For better or worse, the law has become a key reference point in the current debate about how best to reform a still-dysfunctional immigration system.

The law awarded green cards to 2.7 million migrants, helping them climb out of the shadows and offering them the opportunity to rise into the American middle class.

For people like Apolonia Calderon, a 74-year-old Palm Desert resident, the amnesty was a "blessing" that helped her nearly double her wages and set her on a path to citizenship, which she obtained last month.

But the law failed to stem the flow of illegal immigrants, whose numbers have more than doubled from more than 5 million two decades ago to an estimated 12 million today. Several problems clearly were not resolved: porous borders, spotty employer enforcement and the national hunger for a stable, cheap workforce.

That track record offers lessons to the nation as Senate and House conferees prepare to reconcile their competing versions of immigration legislation in coming weeks.
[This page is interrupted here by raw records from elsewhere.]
Simulation summary

[DFT (r2SCAN)] BaCuSi2O6 in I41/acd: largest atom-resolved magnetic moment = 0.67 μ_B, magnetization = 0.00 T, energy by which FM order is favored over the best competing order = -6 meV per magnetic atom
[r2SCAN+rVV10] Cr2Sn2S5 in P-1, #2 (remark: the magnetic order is undecided): largest atom-resolved magnetic moment = 2.68 μ_B, magnetization = 0.00 T, abs((N_↑ − N_↓)/(N_↑ + N_↓)) at EF = 0.00 %, energy by which FM order is favored over the best competing order = -21 meV per magnetic atom
[r2SCAN+rVV10] Ni2GaAlS5 in C2/m, #12: largest atom-resolved magnetic moment = 1.39 μ_B, magnetization = 0.04 T
[DFT (r2SCAN)] Fe6Co2Al in R-3, #148: largest atom-resolved magnetic moment = 2.72 μ_B, magnetization = 2.11 T, abs((N_↑ − N_↓)/(N_↑ + N_↓)) at EF = 19 %, energy by which FM order is favored over the best competing order = 290 meV per magnetic atom
[DFT (r2SCAN)] BaMnZn2GeAs in Cmcm, #63: largest atom-resolved magnetic moment = 3.94 μ_B, magnetization = 0.00 T, abs((N_↑ − N_↓)/(N_↑ + N_↓)) at EF = 0.00 %, energy by which FM order is favored over the best competing order = -409 meV per magnetic atom
[DFT (r2SCAN)] GeRuSiO6 in P2_1, #4: largest atom-resolved magnetic moment = 1.08 μ_B, magnetization = 0.00 T, abs((N_↑ − N_↓)/(N_↑ + N_↓)) at EF = 0.00 %
[hybrid DFT (HSE06)] Rb2CrSe2 in Immm, #71: largest atom-resolved magnetic moment = 3.57 μ_B, magnetization = 0.00 T, energy by which FM order is favored over the best competing order = -1 meV per magnetic atom
[r2SCAN+U+rVV10] CoWO3(SeO4) in P2_1, #4: largest atom-resolved magnetic moment = 2.54 μ_B, magnetization = 0.00 T, energy by which FM order is favored over the best competing order = -14 meV per magnetic atom
[r2SCAN+rVV10] FeCoRhSbAs4 in P2_1/c, #14: largest atom-resolved magnetic moment = 2.13 μ_B, magnetization = 0.00 T, abs((N_↑ − N_↓)/(N_↑ + N_↓)) at EF = 0.00 %, energy by which FM order is favored over the best competing order = -10 meV per magnetic atom
[r2SCAN+U+rVV10] K2VO(SeO4)2 in P2_12_12_1, #19 (remark: the magnetic order is undecided): largest atom-resolved magnetic moment = 0.73 μ_B, magnetization = 0.05 T, energy by which FM order is favored over the best competing order = 0.0 meV per magnetic atom
[r2SCAN+U] Lu2NiO4 in P21: largest atom-resolved magnetic moment = 1.67 μ_B, magnetization = 0.00 T, energy by which FM order is favored over the best competing order = -39 meV per magnetic atom
[r2SCAN+U] CuZnNiO3 in P-1: largest atom-resolved magnetic moment = 1.68 μ_B, magnetization = 0.00 T, energy by which FM order is favored over the best competing order = -16 meV per magnetic atom
[DFT (r2SCAN)] Fe3CoAl6 in P4/mmm (remark: the magnetic order is undecided): largest atom-resolved magnetic moment = 2.05 μ_B, magnetization = 0.10 T, abs((N_↑ − N_↓)/(N_↑ + N_↓)) at EF = 55 %, energy by which FM order is favored over the best competing order = -3 meV per magnetic atom
[r2SCAN+rVV10] CoTiMoS6 in Pm: largest atom-resolved magnetic moment = 1.12 μ_B, abs((N_↑ − N_↓)/(N_↑ + N_↓)) at EF = 54 %
[DFT-PBEsol] Mn3Ni2Be20Al5 in C2, #5: largest atom-resolved magnetic moment = 1.29 μ_B, magnetization = 0.17 T, abs((N_↑ − N_↓)/(N_↑ + N_↓)) at EF = 92 %, energy by which FM order is favored over the best competing order = 38 meV per magnetic atom
[r2SCAN+rVV10] TiMoCo2Ge2 in Pmn2_1, #31 (remark: the magnetic order is undecided): largest atom-resolved magnetic moment = 0.46 μ_B, magnetization = 0.00 T, abs((N_↑ − N_↓)/(N_↑ + N_↓)) at EF = 0.00 %, energy by which FM order is favored over the best competing order = -2 meV per magnetic atom
[hybrid DFT (HSE06)] Y2Mn2O5 in Pnnm: largest atom-resolved magnetic moment = 4.08 μ_B, magnetization = 0.00 T, energy by which FM order is favored over the best competing order = -60 meV per magnetic atom
[r2SCAN+U] NiFeHTeO6 in P1, #1: largest atom-resolved magnetic moment = 3.95 μ_B, magnetization = 0.35 T, energy by which FM order is favored over the best competing order = -37 meV per magnetic atom
[r2SCAN+U] Zn3CoO4 in Pmc2_1, #26: largest atom-resolved magnetic moment = 2.47 μ_B, magnetization = 0.00 T, energy by which FM order is favored over the best competing order = -29 meV per magnetic atom
[DFT (r2SCAN)] Sn5C in R-3m: largest atom-resolved magnetic moment = 0.19 μ_B, magnetization = 0.00 T, abs((N_↑ − N_↓)/(N_↑ + N_↓)) at EF = 0.00 %, energy by which FM order is favored over the best competing order = -9 meV per magnetic atom
[r2SCAN+rVV10] LuMgTiH7 in P4mm, #99: largest atom-resolved magnetic moment = 0.66 μ_B, magnetization = 0.00 T, abs((N_↑ − N_↓)/(N_↑ + N_↓)) at EF = 0.00 %, energy by which FM order is favored over the best competing order = -73 meV per magnetic atom
[r2SCAN+U] SrNi2O4 in P2_1/m, #11: largest atom-resolved magnetic moment = 1.65 μ_B, magnetization = 0.00 T, energy by which FM order is favored over the best competing order = -2 meV per magnetic atom
[hybrid DFT (HSE06)] Li4Mn3Cr(PO4)4 in Pm, #6 (remark: the magnetic order is undecided): largest atom-resolved magnetic moment = 4.25 μ_B, magnetization = 0.04 T, energy by which FM order is favored over the best competing order = -12 meV per magnetic atom
[r2SCAN+U] Ca3Co2O5 in P-3m1, #164: largest atom-resolved magnetic moment = 2.63 μ_B, magnetization = 0.00 T, energy by which FM order is favored over the best competing order = -49.1 meV per magnetic atom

The House bill emphasizes enforcement at the border and in the workplace, and the Senate version, with less stringent enforcement measures, would create a pathway to citizenship for much of the nation's illegal population.
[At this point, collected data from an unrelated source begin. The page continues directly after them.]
At the rev-vdW-DF2 level, the surface dissociation step AlI₃* + * → AlI₂* + I* on Al/Co-terminated CoAl(110) (remark: this method puts whole depositions too far uphill; an adsorbate has partly split; a bond is so stretched that an adsorbate may be little more than its pieces) shows a reaction energy (each species adsorbed separately) of -0.50 eV.

At the r2SCAN+rVV10 level, an adsorbed iridium cluster of 5 atoms on single-layer MoTe₂ (energetically preferred 3D or upright adsorption geometry) shows a shortest Ir-Ir distance within the cluster of 2.40 Å, a shortest distance to a surface Te atom of 2.47 Å, a net Bader charge on the cluster of -1.06 e, a net Hirshfeld spin moment on the cluster of 0.7 μB and an adhesion energy against the free cluster frozen in this shape (positive if bound) of 7.20 eV.

According to CCSD(T) with measured sublimation enthalpies, the reaction Ir(acac)(CO)2(g) + 3 (CH3)2NNH2(g) → Ir(s) + 3 CH3NCH2(g) + 3 HCN(g) + 4 CO(g) + 13/2 H2(g) (acac: acetylacetonate) has a reaction enthalpy at 298 K of 6.39 eV.

At the scalar-relativistic PBE0 level, the isolated neutral As–Bi diatomic system (most stable electronic state found, E = 0 for the dissociated atoms) (remark: not checked against measurements) shows an interaction energy (0.35 Å apart) of 9420.2 eV, an interaction energy (0.4 Å apart) of 6514.7 eV, an interaction energy (0.45 Å apart) of 4604.2 eV, an interaction energy (0.5 Å apart) of 3284.4 eV, an interaction energy (0.6 Å apart) of 1762.6 eV and an interaction energy (0.7 Å apart) of 1022.6 eV.

At the ωB97X-D3(BJ) level, the TS for the gas-phase reaction of Si(OCH₃)₃(CH₂CH₂CH₃) with cyclo[OSiH₂OSiH₂OSiH₂] to give Si(OCH₃)₂(CH₂CH₂CH₃)(OSiH₂OSiH₂OSiH₂OCH₃) (singlet path, step 1 of 2; second reactant: a molecular model of a siloxane ring of three Si; surface modeled: silica) shows a Si-O distance (shorter bond that the reaction breaks) of 1.76 Å, a Si-O Mayer bond order (shorter bond that the reaction breaks) of 0.75, a Si-O distance (longer bond that the reaction breaks) of 1.77 Å, a Si-O Mayer bond order (longer bond that the reaction breaks) of 0.79, a Si-O distance (shorter bond that the reaction forms) of 1.79 Å and a Si-O Mayer bond order (shorter bond that the reaction forms) of 0.73.

According to r2SCAN on r2SCAN+rVV10 geometries, an O atom (in O2; bonded to O, and to C of the surface) of reacted O2 (turned into CH3O2 (with CH3 from the slab, on Si)) on amorphous SiO2 with 4.1 Si-CH3 per nm² (coverage 0.69 per nm²) (remark: one small patch, and a learned potential made the glass; other products may be lower; less sure, as electrons probably drifted into a level that the hole pulls down) has a Bader charge of O (with the core hole, counting its charge) of -0.33 e and an adsorbate's gain of Bader electrons with the core hole (which overstates the charge transfer) of 0.42.

At the r2SCAN+rVV10 level, an N atom (bonded to 2 C and Ti, and to Zn of the surface) of intact adsorbed Ti(NMe2)4 on bare amorphous InGaZnO4 (coverage 0.86 per nm²) (remark: one small patch, and a learned potential made the glass; at best metastable, as a reacted form is lower) shows a shortest bond length N-C of 1.47 Å, a longest bond length N-C of 1.48 Å, a bond length N-Ti of 2.11 Å, a bond length N-Zn (to the surface) of 2.03 Å and a height above the adsorbate-free surface's top heavy atom of 0.5 Å.

At the harmonic transition-state theory on r2SCAN+rVV10//rev-vdW-DF2 level, the surface dissociation step HCN* + * → CN* + H* on Hf/N-terminated HfN(100) (remark: the same calculation in rev-vdW-DF2 missed its lab check on barriers; the program warned about an electronic state) shows a log10 of the forward rate constant in s⁻¹ (200 °C) of 5.6, a log10 of the forward rate constant in s⁻¹ (300 °C) of 7.0, a log10 of the forward rate constant in s⁻¹ (400 °C) of 7.9 and a log10 of the backward rate constant in s⁻¹ (300 °C, per site at unit coverages) of 0.7.

At the r2SCAN with HSE06 band edges level, Ta on Ge's site in GeSi3 (P-4m2) (an ordered alloy) (remark: this method missed its lab check on levels) shows a zero phonon line (hole capture at charge -1) of 0.65 eV, a relaxation energy (hole capture at charge -1) of 0.04 eV and an emission width at 300 K (hole capture at charge -1) of 0.11 eV.

At the hybrid DFT (HSE06) level, the point defect B_Ga in zinc blende GaAs (F4̄3m) (charge-neutral) shows an on-site force constant of B (in any direction) of 10.3 eV/Å².

According to DFT (r2SCAN), the (0001) intrinsic stacking fault with ...ABABCBCB... stacking in Ru (P6₃/mmc) (3% out-of-plane tensile strain, with work against the resulting constant stress counted in the energy) (remark: not checked against measurements) has a fault energy of 282 mJ/m².

At the RPBE//rev-vdW-DF2 level, NiCl adsorbed on Ni/Si-terminated NiSi(010) (axes b < a < c) (remark: the same calculation in rev-vdW-DF2 missed its lab check) shows a formation energy (against Ni(s), HCl(g) and H2(g)) of -1.26 eV.

At the r2SCAN with HSE06 band edges level, the point defect Zr_Sr in tausonite (SrTiO₃) (remark: a further charge may be stable) shows a highest stable charge of 2 e and a lowest stable charge of 0.00 e.

According to scalar-relativistic Hartree-Fock, an isolated pair of neutral Rb and Os atoms (lowest electronic state found, relative to the separate atoms) (remark: not checked against measurements) has an interaction energy (0.8 Å apart) of 601.3 eV, an interaction energy (0.9 Å apart) of 372.9 eV and an interaction energy (1 Å apart) of 235.3 eV.

At the RPBE on r2SCAN geometries level, the point defect Co_Si in TiSi₂ (Fddd) shows a magnetic moment of Co of 1.13 μB.

At the ωB97X-D3(BJ) level, the transition state of the gas-phase silylation AlH(CH3)2 + SiH4 → Al(SiH3)(CH3)2 + H2 (singlet path) shows a magnitude of the imaginary frequency of 1210 cm-1, a Al-H distance (additional bond between the two reactants) of 1.69 Å, a Al-H Mayer bond order (additional bond between the two reactants) of 0.30 and a total Hirshfeld charge on the first reactant's atoms of 0.02 e.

Critics of the bills say that they lack sufficient money for enforcement in the workplace and that the Senate version creates elaborate criteria for legalization that could be unenforceable and vulnerable to fraud.

In a measure of how the 1986 law figures in the present debate, many critics derisively call the Senate bill "amnesty" legislation, though many defenders reject the term, emphasizing that qualified applicants must, among other things, pay fines and back taxes.